Ping An Insurance (SHA:601318) advanced sharply in both Shanghai and Hong Kong. Its H-shares (HKG:2318) surged 4.7%, making it the best performing component of the 42 member Hang Seng Index (INDEXHANGSENG:.HSI). H-shares of CNOOC Ltd. (HKG:0883) rose 3.4%, the best among energy majors, with Petrochina (HKG:0857) right on its back with a 3.3% surge. Sinopec Corp. (HKG:0386) advanced 2.8% in Hong Kong.
But autos fell both Asian markets. Brilliance China Auto (HKG:1114) tumbled 6.5%, the most among components of the Hang Seng Index (INDEXHANGSENG:.HSI), while BYD Company (HKG:1211), a Warren Buffet backed electric battery and car maker, shed 1.9%. SAIC Motor (SHA:600104), the largest car maker in China, shed 0.2%.
Ping An Insurance (HKG:2318) was the best performing component in Asia of the iShares FTSE/Xinhua 25 Index ETF (NYSE:FXI). China Unicom (NYSE:CHU), Petrochina Co. Ltd. (NYSE:PTR) and CNOOC Ltd. (NYSE:CEO) all shined.
Looking at components of the Guggenheim Small Cap China ETF (NYSE:HAO), United Enegy (HKG:0467) was the best component of the ETF but Ports Design Ltd. (HKG:0589) fell hard.

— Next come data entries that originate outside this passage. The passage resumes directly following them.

Surrogate-model predictions

## rock-salt titanium mononitride, titanium-vacancy-assisted migration of titanium-site iron
estimated r²SCAN results
migration barrier: 3.31 eV

## polar orthorhombic hafnium dioxide, diffusion of interstitial ruthenium, q = +2
surrogate r²SCAN results
migration barrier: 3.2 eV

## diamond-cubic germanium, diffusion of interstitial antimony, q = +1
estimated r²SCAN results
migration barrier: 0.96 eV

## bixbyite scandium(III) oxide, diffusion of interstitial tantalum, q = +5
estimated r²SCAN results
migration barrier: 2.31 eV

Asian indices rose sharply thanks to higher energy and commodity prices, but European stocks gave up all early morning gains as the G-20 convenes. If components of the Shanghai Composite Index (SHA:000001) and the Hang Seng Index (INDEXHANGSENG:.HSI) were proxies for Chinese ADRs, outlook is the brightest for CNOOC ltd. (NYSE:CEO) and Petrochina Co. Ltd. (NYSE:PTR) among energy stocks. Investors should do well with China Petroleum & Chemical Corp. (NYSE:SNP) and Yanzhou Coal (NYSE:YZC), too. China Unicom (NYSE:CHU) shined in Hong Kong but China Mobile (NYSE:CHL) fell as rotation within the sector closed a recently developed price gap between the two.